A statute (32-1451A) requires doctors to report things to the Board, similar to the way we have to report things to the Bar. The statute creates a privilege for doing so. The first issue was whether the privilege is absolute or conditional. Arizona Cardiac argued, based on a fairly technical reading of certain changes to the statutory language over time, that it was absolute for those required to report to the Board (i.e., doctors) and qualified for others providing information to it. The opinion holds that it is qualified even for doctors – a privilege applies, according to the statute, if the information is provided “in good faith.”
The question then became whether there was evidence that Kaplan had abused the privilege.
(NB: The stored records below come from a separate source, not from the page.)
Relaxed structures from a DFT study of Cl on O's site in amorphous InGaZnO4 of low density (4.75 g/cm³)

They can include metastable forms and reference structures, such as a clean host or a free molecule. Learned potentials proposed many of the starting structures, and made any amorphous part.

A periodic cell (ClGa24In24O95Zn24, charge +1), relaxed in r2SCAN:
168
Lattice="13.9141 0 0 0 13.9141 0 0 0 13.9141" pbc="T T T"
O 12.009 2.233 0.034
O 6.189 8.994 0.098
O 11.072 8.791 0.232
Zn 4.797 1.451 0.35
O 3.768 5.936 0.305
Zn 2.224 10.004 0.291
O 6.825 1.554 0.48
In 7.303 7.251 0.529
O 6.66 12.28 0.589
O 4.081 13.604 0.605
In 13.293 8.481 0.743
In 11.062 10.912 0.679
O 1.479 8.279 0.832
Cl 0.464 4.968 0.986
O 8.946 10.692 1.019
Zn 9.207 4.843 1.172
O 13.082 10.511 1.18
O 11.176 4.375 1.395
O 4.883 3.187 1.557
Zn 2.7 6.983 1.558
Ga 5.202 12.59 1.637
O 8.98 6.676 1.7
Zn 5.438 9.076 1.837
O 11.074 0.497 2.008
Zn 10.389 7.956 1.964
Zn 6.692 2.627 2.093
O 2.113 10.919 2.124
In 11.551 2.483 2.34
Zn 12.408 5.551 2.263
O 12.306 7.471 2.344
O 7.984 4.157 2.51
O 6.296 7.373 2.461
O 3.797 8.409 2.7
O 5.002 10.883 2.69
O 10.771 11.702 2.718
Ga 9.106 10.838 2.84
In 0.192 11.228 2.827
Zn 4.133 4.115 3.036
O 2.966 5.73 3.089
Zn 7.6 6.058 3.182
O 9.688 9.169 3.294
Ga 3.274 10.114 3.276
O 13.443 13.096 3.328
Ga 11.561 13.212 3.321
O 5.615 13.371 3.291
O 13.31 2.504 3.396
O 7.027 2.011 3.905
O 10.117 2.644 3.922
In 4.75 6.978 4.004
O 7.893 11.454 4.046
Ga 6.085 11.747 4.043
Ga 8.397 3.27 4.094
O 12.431 5.286 4.142
O 5.685 5.112 4.227
Zn 12.664 7.216 4.425
O 3.925 2.837 4.524
Ga 1.868 5.84 4.618
O 0.744 7.301 4.578
O 13.872 10.192 4.591
In 13.625 0.854 4.745
In 5.315 1.21 4.735
O 8.488 6.718 4.716
Ga 13.238 3.81 4.791
O 11.629 0.122 4.962
O 2.838 9.736 4.993
O 1.087 4.276 5.112
In 9.522 8.383 5.172
Ga 1.174 8.957 5.225
O 5.452 11.038 5.607
O 1.439 1.113 5.709
Zn 2.218 2.815 5.74
O 8.234 4.14 5.672
O 3.385 6.138 5.663
O 11.481 8.024 5.667
In 10.704 1.815 5.758
O 4.309 13.706 5.8
O 5.737 7.516 5.88
O 12.592 2.588 6.011
In 4.703 4.309 5.958
Zn 8.367 11.461 6.001
Zn 13.861 11.404 6.212
In 7.36 6.066 6.266
O 8.18 9.503 6.343
O 1.613 12.173 6.451
Zn 2.548 13.824 6.722
O 5.706 2.099 6.777
In 5.991 9.373 6.784
O 9.807 12.348 6.84
Ga 5.328 12.557 6.784
O 7.108 12.835 6.823
O 9.077 1.497 6.912
Zn 3.987 7.173 7.136
O 1.118 9.099 7.063
In 7.536 2.938 7.169
Zn 12.014 8.954 7.19
O 3.287 3.464 7.253
In 2.729 10.626 7.26
O 12.476 10.838 7.254
O 6.107 4.847 7.46
O 4.048 9.054 7.665
O 8.582 6.817 7.848
In 8.645 13.671 7.993
Ga 4.329 2.232 8.109
O 4.202 11.915 8.068
Zn 8.544 8.771 8.261
O 3.416 0.703 8.449
In 10.934 11.534 8.376
O 10.329 9.383 8.503
O 8.6 3.741 8.724
O 6.785 9.488 8.726
O 4.092 6.606 8.945
O 12.871 8.475 8.938
Ga 0.654 9.115 8.867
Ga 8.638 5.546 9.153
O 1.542 10.736 9.194
O 7.74 0.804 9.598
O 5.135 2.999 9.624
In 5.301 5.148 9.618
O 9.793 12.824 9.583
Zn 3.6 8.277 9.658
O 6.143 12.257 9.783
In 4.21 13.244 9.757
Ga 11.512 9.162 9.973
Ga 5.904 10.45 9.993
Zn 8.142 2.577 10.098
O 1.653 8.153 10.071
O 7.155 5.804 10.243
O 11.617 10.924 10.393
O 4.108 9.987 10.504
O 9.762 5.3 10.601
Ga 2.369 10.799 10.827
Ga 7.073 13.476 10.797
O 5.456 0.449 11.238
O 11.041 7.962 11.243
Ga 5.449 2.306 11.322
Zn 11.286 6.103 11.263
O 2.995 12.496 11.268
In 10.055 11.942 11.43
O 7.195 3.065 11.677
O 4.692 5.188 11.677
O 6.344 10.037 11.728
Ga 1.404 8.159 11.911
In 8.126 5.333 12.02
O 1.642 6.159 12.037
O 8.028 12.614 12.097
O 3.547 8.071 12.221
O 1.509 10 12.27
O 9.308 10.163 12.262
O 12.362 5.017 12.429
Ga 3.449 6.253 12.432
Ga 4.785 9.434 12.536
Ga 9.976 8.517 12.64
O 13.59 7.663 12.719
O 4.441 2.618 12.788
O 8.663 7.271 12.821
Ga 0.053 5.86 12.865
Zn 3.719 12.542 13.002
O 11.184 12.427 13.164
O 9.204 0.889 13.255
Zn 8.189 2.49 13.278
O 9.49 4.04 13.261
In 7.536 10.737 13.316
Ga 11.348 3.847 13.477
O 3.968 10.699 13.626
In 5.081 4.386 13.712
In 11.065 0.421 13.85
O 6.966 5.273 13.79
Zn 7.707 13.751 13.868

A periodic cell (ClGa24In24O95Zn24, charge +1), relaxed in HSE06:
168
Lattice="13.9141 0 0 0 13.9141 0 0 0 13.9141" pbc="T T T"
O 6.201 8.989 0.103
O 11.066 8.818 0.225
O 3.726 5.914 0.292
Zn 2.211 9.989 0.291
Zn 4.789 1.463 0.35
O 6.819 1.554 0.485
In 7.299 7.241 0.52
O 6.649 12.273 0.582
O 4.084 13.605 0.611
In 11.071 10.928 0.678
In 13.288 8.485 0.753
O 1.459 8.285 0.88
Cl 0.46 4.932 0.956
O 8.957 10.739 1.007
Zn 9.235 4.845 1.185
O 13.077 10.506 1.2
O 11.194 4.349 1.393
O 4.877 3.207 1.548
Zn 2.695 6.977 1.565
Ga 5.207 12.597 1.643
O 8.977 6.679 1.687
Zn 5.457 9.071 1.848
O 11.121 0.501 1.987
Zn 10.385 7.97 1.95
Zn 6.684 2.644 2.088
O 2.118 10.92 2.129
In 11.56 2.475 2.343
Zn 12.427 5.541 2.26
O 12.297 7.458 2.324
O 7.998 4.155 2.51
O 6.298 7.356 2.452
O 3.817 8.404 2.711
O 5.01 10.884 2.696
O 10.778 11.718 2.711
Ga 9.113 10.861 2.828
In 0.208 11.234 2.823
Zn 4.117 4.111 3.041
O 2.949 5.732 3.103
Zn 7.617 6.065 3.177
O 9.669 9.184 3.279
Ga 3.282 10.109 3.271
O 13.463 13.096 3.324
Ga 11.585 13.218 3.307
O 5.618 13.367 3.296
O 13.306 2.512 3.405
O 7.018 2.011 3.899
O 10.117 2.619 3.918
In 4.755 6.97 4.005
O 7.904 11.468 4.042
Ga 6.095 11.748 4.043
Ga 8.4 3.254 4.085
O 12.434 5.282 4.14
O 5.663 5.11 4.228
Zn 12.655 7.207 4.439
O 3.931 2.834 4.533
Ga 1.866 5.85 4.636
O 0.738 7.307 4.613
O 13.888 10.21 4.584
In 13.638 0.862 4.728
In 5.317 1.22 4.746
O 8.48 6.725 4.727
Ga 13.237 3.816 4.805
O 11.653 0.135 4.942
O 2.835 9.746 4.981
O 1.081 4.286 5.125
In 9.505 8.396 5.147
Ga 1.18 8.971 5.227
O 5.49 11.048 5.619
O 1.435 1.113 5.703
O 8.227 4.136 5.654
O 3.39 6.14 5.663
O 11.454 8.044 5.654
In 10.716 1.806 5.75
Zn 2.213 2.82 5.75
O 4.336 13.714 5.807
O 5.744 7.526 5.872
O 12.583 2.596 6.012
In 4.702 4.313 5.958
Zn 8.367 11.47 6.012
Zn 13.862 11.392 6.221
In 7.36 6.065 6.268
O 8.184 9.501 6.338
O 1.612 12.169 6.485
Zn 2.555 13.82 6.716
O 5.723 2.105 6.786
In 5.991 9.374 6.783
Ga 5.344 12.562 6.795
O 9.099 1.498 6.912
O 9.817 12.339 6.863
O 7.122 12.835 6.866
In 7.551 2.936 7.147
Zn 4.003 7.176 7.133
O 1.121 9.119 7.063
O 3.301 3.462 7.249
Zn 11.982 8.956 7.197
In 2.728 10.635 7.285
O 12.475 10.835 7.272
O 6.105 4.856 7.442
O 4.049 9.064 7.653
O 8.562 6.802 7.859
In 8.679 13.675 7.999
Ga 4.341 2.239 8.112
O 4.199 11.933 8.065
Zn 8.54 8.762 8.255
In 10.948 11.535 8.393
O 3.434 0.71 8.455
O 10.322 9.388 8.518
O 8.581 3.729 8.715
O 6.777 9.498 8.72
O 4.109 6.609 8.94
O 12.864 8.472 8.938
Ga 0.644 9.113 8.86
Ga 8.615 5.527 9.154
O 1.543 10.722 9.206
O 7.764 0.777 9.6
O 5.128 3.016 9.627
In 5.291 5.151 9.628
Zn 3.58 8.276 9.642
O 9.837 12.836 9.592
O 6.112 12.244 9.813
In 4.199 13.247 9.762
Ga 11.508 9.156 9.976
Ga 5.897 10.438 10.002
Zn 8.161 2.552 10.093
O 1.638 8.146 10.061
O 7.145 5.779 10.254
O 11.611 10.912 10.405
O 4.102 9.971 10.511
O 9.746 5.29 10.595
Ga 2.367 10.795 10.835
Ga 7.063 13.467 10.793
O 5.458 0.461 11.211
Zn 11.279 6.093 11.231
O 11.043 7.956 11.248
Ga 5.455 2.311 11.316
O 2.993 12.491 11.267
In 10.057 11.938 11.431
O 7.206 3.046 11.666
O 4.661 5.191 11.671
O 6.332 10.028 11.738
Ga 1.389 8.154 11.897
In 8.13 5.338 12.023
O 1.62 6.156 12.014
O 8.03 12.618 12.091
O 3.527 8.066 12.241
O 9.292 10.163 12.25
O 1.496 9.99 12.263
O 12.353 5.016 12.418
Ga 3.419 6.249 12.426
Ga 4.774 9.426 12.538
Ga 9.972 8.524 12.635
O 13.6 7.659 12.745
O 4.451 2.625 12.78
O 8.669 7.268 12.825
Ga 0.043 5.852 12.855
Zn 3.696 12.533 13.018
O 11.186 12.432 13.16
O 9.213 0.885 13.294
Zn 8.189 2.479 13.271
O 9.491 4.045 13.27
In 7.534 10.743 13.309
Ga 11.35 3.839 13.467
O 3.949 10.686 13.615
In 5.058 4.396 13.7
In 11.08 0.424 13.833
O 6.935 5.289 13.758
O 12.017 2.226 13.911
Zn 7.707 13.749 13.883

A periodic cell (ClGa24In24O95Zn24, charge -1), relaxed in r2SCAN:
168
Lattice="13.9141 0 0 0 13.9141 0 0 0 13.9141" pbc="T T T"
In 11.059 0.398 0.004
Zn 7.674 13.767 0.007
O 11.974 2.222 0.108
O 6.262 9.064 0.138
Zn 2.168 9.792 0.148
O 10.904 8.786 0.216
O 3.873 6.095 0.329
Zn 4.751 1.442 0.377
O 6.756 1.548 0.535
In 7.216 7.183 0.536
O 6.535 12.322 0.508
In 11.076 10.877 0.637
O 3.995 13.591 0.599
In 13.242 8.261 0.828
O 8.965 11.025 1.01
O 13.064 10.367 1.118
Cl 0.525 4.8 1.198
O 1.458 8.358 1.158
Zn 9.268 4.811 1.275
O 4.838 3.225 1.542
O 11.188 4.356 1.496
Zn 2.656 6.95 1.588
Ga 5.142 12.62 1.645
O 8.911 6.635 1.695
Zn 10.318 7.917 1.947
Zn 5.495 9.091 1.881
O 2.16 11.008 2.012
O 11.14 0.441 2.073
Zn 6.647 2.679 2.11
Zn 12.543 5.521 2.295
In 11.593 2.453 2.372
O 6.308 7.37 2.484
O 12.15 7.43 2.509
O 7.983 4.136 2.553
O 3.854 8.422 2.702
O 5.017 10.914 2.665
In 0.219 11.168 2.692
Ga 9.13 10.927 2.828
O 10.876 11.609 2.781
Zn 4.143 4.124 3.06
O 2.996 5.742 3.132
Zn 7.593 6.041 3.222
O 9.484 9.175 3.189
Ga 3.247 10.124 3.166
O 5.596 13.403 3.28
O 13.514 13.024 3.359
Ga 11.637 13.142 3.363
O 13.335 2.433 3.46
O 7.024 2.007 3.906
O 10.124 2.571 3.946
In 4.754 6.985 4.017
O 7.913 11.549 4.038
Ga 6.091 11.78 4.026
Ga 8.418 3.23 4.121
O 5.688 5.11 4.229
O 12.421 5.212 4.202
Zn 12.594 7.147 4.476
O 13.855 10.172 4.475
O 3.951 2.853 4.559
Ga 1.869 5.82 4.638
O 0.711 7.25 4.582
O 8.521 6.698 4.742
In 13.679 0.792 4.78
In 5.336 1.227 4.772
Ga 13.26 3.757 4.836
O 2.807 9.764 4.888
O 11.692 0.055 5.009
In 9.492 8.428 5.089
Ga 1.164 8.944 5.093
O 1.107 4.253 5.155
O 5.481 11.058 5.59
O 8.258 4.131 5.683
O 3.387 6.132 5.695
O 11.427 8.072 5.652
O 1.473 1.113 5.759
In 10.741 1.751 5.773
Zn 2.257 2.811 5.775
O 4.319 13.719 5.799
O 5.792 7.492 5.872
In 4.731 4.337 5.992
Zn 8.373 11.496 5.998
O 12.616 2.539 6.066
Zn 13.883 11.403 6.061
In 7.413 6.065 6.32
O 8.187 9.531 6.311
O 1.622 12.18 6.412
O 5.756 2.065 6.821
In 6.023 9.371 6.755
O 9.796 12.399 6.844
Ga 5.34 12.566 6.779
O 7.114 12.864 6.814
Zn 2.574 13.805 6.76
O 9.093 1.508 6.919
O 1.092 9.154 6.916
Zn 3.994 7.201 7.141
Zn 11.974 9.077 7.119
O 12.468 10.951 7.134
In 7.569 2.964 7.215
In 2.74 10.615 7.186
O 3.334 3.454 7.285
O 6.168 4.807 7.481
O 4.083 9.079 7.54
O 8.593 6.819 7.927
O 4.162 11.951 8.019
In 8.631 13.7 8.012
Ga 4.372 2.21 8.134
Zn 8.591 8.791 8.25
O 10.343 9.499 8.428
In 10.989 11.621 8.353
O 3.424 0.7 8.485
Ga 0.681 9.091 8.7
O 6.824 9.504 8.709
O 8.678 3.74 8.77
O 12.859 8.581 8.843
O 4.282 6.629 8.91
O 1.539 10.69 9.136
Ga 8.721 5.549 9.239
O 7.699 0.832 9.59
O 9.874 12.93 9.578
O 5.161 2.973 9.658
In 5.314 5.122 9.727
O 1.759 7.985 9.712
O 6.162 12.284 9.71
Zn 3.768 8.203 9.807
In 4.167 13.176 9.769
Ga 11.499 9.201 9.932
Ga 5.927 10.476 9.959
Zn 8.103 2.612 10.129
O 7.211 5.667 10.334
O 4.132 10.062 10.312
O 11.637 10.969 10.364
O 9.902 5.377 10.648
Ga 2.398 10.687 10.762
Ga 7.042 13.491 10.786
O 10.662 8.043 11.026
Zn 11.535 6.272 11.129
O 5.395 0.385 11.248
O 2.933 12.412 11.275
Ga 5.419 2.239 11.353
Ga 1.006 7.974 11.371
In 10.087 12 11.414
O 13.219 7.28 11.453
O 7.159 2.938 11.726
O 4.425 5.112 11.67
O 6.358 10.192 11.727
O 4.13 7.965 11.873
In 8.281 5.362 12.092
O 1.511 9.665 12.058
O 8.058 12.704 12.077
O 9.312 10.262 12.289
O 1.574 6.519 12.403
Ga 3.407 6.41 12.481
O 12.284 5.066 12.568
Ga 9.87 8.549 12.583
Ga 4.942 9.408 12.597
O 4.389 2.572 12.797
O 8.533 7.338 12.825
Zn 3.669 12.471 13.019
Ga 13.631 6.31 13.08
O 11.245 12.443 13.149
O 9.47 4.015 13.349
In 7.569 10.836 13.32
O 9.183 0.908 13.441
Zn 8.146 2.5 13.357
O 3.86 10.585 13.53
Ga 11.364 3.874 13.554
In 4.988 4.399 13.654
O 6.899 5.24 13.725

A periodic cell (ClGa24In24O95Zn24, charge -1), relaxed in HSE06:
168
Lattice="13.9141 0 0 0 13.9141 0 0 0 13.9141" pbc="T T T"
Zn 7.678 13.772 0.015
O 11.977 2.216 0.083
O 6.267 9.055 0.143
Zn 2.149 9.781 0.135
O 10.891 8.812 0.211
O 3.849 6.072 0.33
Zn 4.746 1.454 0.375
O 6.759 1.553 0.533
In 7.223 7.181 0.533
O 6.549 12.315 0.521
In 11.087 10.884 0.642
O 4.01 13.586 0.596
In 13.252 8.253 0.837
O 8.972 11.011 0.998
O 13.06 10.357 1.142
Cl 0.515 4.782 1.18
O 1.459 8.353 1.169
Zn 9.28 4.813 1.278
O 4.837 3.236 1.539
O 11.193 4.332 1.493
Zn 2.648 6.936 1.601
Ga 5.155 12.625 1.648
O 8.915 6.639 1.686
Zn 10.322 7.932 1.937
Zn 5.511 9.086 1.894
O 2.154 11.001 2.015
O 11.165 0.451 2.051
Zn 6.644 2.683 2.108
Zn 12.543 5.512 2.296
In 11.601 2.448 2.368
O 6.312 7.356 2.475
O 12.152 7.423 2.503
O 7.993 4.132 2.552
O 3.872 8.418 2.717
O 5.022 10.916 2.668
In 0.226 11.174 2.696
Ga 9.131 10.934 2.815
O 10.866 11.636 2.76
Zn 4.128 4.121 3.064
O 2.981 5.744 3.153
Zn 7.607 6.044 3.217
O 9.497 9.19 3.193
Ga 3.251 10.119 3.158
O 13.521 13.034 3.335
Ga 11.649 13.154 3.343
O 5.599 13.4 3.283
O 13.327 2.443 3.467
O 7.018 2.006 3.907
O 10.126 2.551 3.939
In 4.759 6.98 4.019
O 7.919 11.553 4.029
Ga 6.099 11.784 4.023
Ga 8.424 3.216 4.111
O 5.665 5.11 4.227
O 12.423 5.212 4.204
Zn 12.585 7.146 4.481
O 13.866 10.19 4.476
O 3.957 2.851 4.569
O 0.71 7.261 4.615
Ga 1.866 5.832 4.663
O 8.509 6.709 4.749
In 13.689 0.799 4.753
In 5.34 1.24 4.787
Ga 13.258 3.765 4.85
O 2.798 9.779 4.872
O 11.712 0.071 4.984
In 9.481 8.432 5.08
Ga 1.168 8.96 5.096
O 1.101 4.264 5.171
O 5.52 11.071 5.598
O 1.467 1.109 5.742
O 8.261 4.13 5.663
O 3.391 6.138 5.705
O 11.405 8.079 5.65
In 10.752 1.75 5.765
Zn 2.249 2.813 5.783
O 4.342 13.726 5.804
O 5.799 7.5 5.862
In 4.721 4.349 5.989
Zn 8.37 11.506 6.005
O 12.606 2.549 6.069
Zn 13.888 11.383 6.093
In 7.411 6.065 6.316
O 8.191 9.529 6.307
O 1.622 12.173 6.446
In 6.027 9.373 6.747
O 5.773 2.061 6.835
Ga 5.354 12.571 6.788
Zn 2.579 13.803 6.75
O 9.115 1.514 6.919
O 1.091 9.178 6.917
O 9.803 12.392 6.863
O 7.125 12.862 6.855
Zn 4.007 7.213 7.148
Zn 11.946 9.074 7.131
In 7.58 2.969 7.189
In 2.742 10.625 7.217
O 12.455 10.947 7.15
O 3.345 3.452 7.278
O 6.169 4.807 7.447
O 4.088 9.097 7.503
O 8.572 6.807 7.931
O 4.16 11.974 8.018
In 8.663 13.707 8.012
Ga 4.382 2.219 8.136
Zn 8.582 8.785 8.249
O 10.333 9.5 8.447
In 10.992 11.617 8.368
O 3.436 0.711 8.489
Ga 0.676 9.083 8.695
O 6.814 9.515 8.701
O 8.657 3.733 8.759
O 12.855 8.582 8.847
O 4.304 6.632 8.915
O 1.534 10.676 9.145
Ga 8.701 5.533 9.234
O 7.72 0.804 9.589
O 9.9 12.933 9.586
O 5.149 2.994 9.662
O 1.748 7.975 9.707
O 6.128 12.272 9.739
In 5.304 5.126 9.75
Zn 3.753 8.175 9.842
In 4.157 13.186 9.77
Ga 11.497 9.198 9.938
Ga 5.912 10.464 9.964
Zn 8.124 2.582 10.119
O 7.203 5.65 10.341
O 4.12 10.042 10.301
O 11.63 10.962 10.373
O 9.885 5.378 10.638
Ga 2.397 10.68 10.763
Ga 7.031 13.483 10.779
O 10.679 8.044 11.046
Zn 11.533 6.257 11.11
O 5.395 0.4 11.223
Ga 5.426 2.246 11.346
O 2.933 12.405 11.268
O 13.223 7.255 11.431
Ga 0.996 7.962 11.362
In 10.088 11.997 11.415
O 7.17 2.92 11.709
O 4.41 5.117 11.676
O 6.342 10.188 11.735
O 4.121 7.96 11.898
O 1.497 9.655 12.045
In 8.285 5.378 12.091
O 8.053 12.708 12.073
O 9.286 10.263 12.26
O 1.564 6.518 12.4
Ga 3.389 6.404 12.492
O 12.276 5.061 12.567
Ga 9.865 8.562 12.581
Ga 4.946 9.395 12.617
O 4.405 2.585 12.792
O 8.539 7.341 12.83
Zn 3.647 12.457 13.027
Ga 13.615 6.313 13.067
O 11.236 12.443 13.153
Zn 8.154 2.49 13.337
O 9.467 4.024 13.347
In 7.569 10.845 13.309
O 9.195 0.904 13.453
Ga 11.362 3.866 13.547
O 3.846 10.571 13.521
In 4.983 4.405 13.653
O 6.883 5.26 13.699
In 11.069 0.401 13.903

This happens, said the court, when there is actual malice or excessive publication. One would have thought that it happens, under the terms of this statute, when the actor did not act in good faith. But the court cited cases about other privileges and said that a qualified privilege is abused when there is actual malice or excessive publication.
Arizona Cardiac argued that Kaplan didn’t do enough to check on the truth of the information he reported. The court said that the burden was on Arizona Cardiac, not Kaplan, and that the issue is not whether Kaplan did enough to check but whether he “actually entertained serious doubt” about the truth of what he reported. (The latter part is a bit hard to follow since there is some sort of typo in paragraph 14.) Negligence is not the standard in the case of a qualified privilege, the standard is actual malice or excessive publication.
The moral, however, is: always ask to see the doctor’s receipt.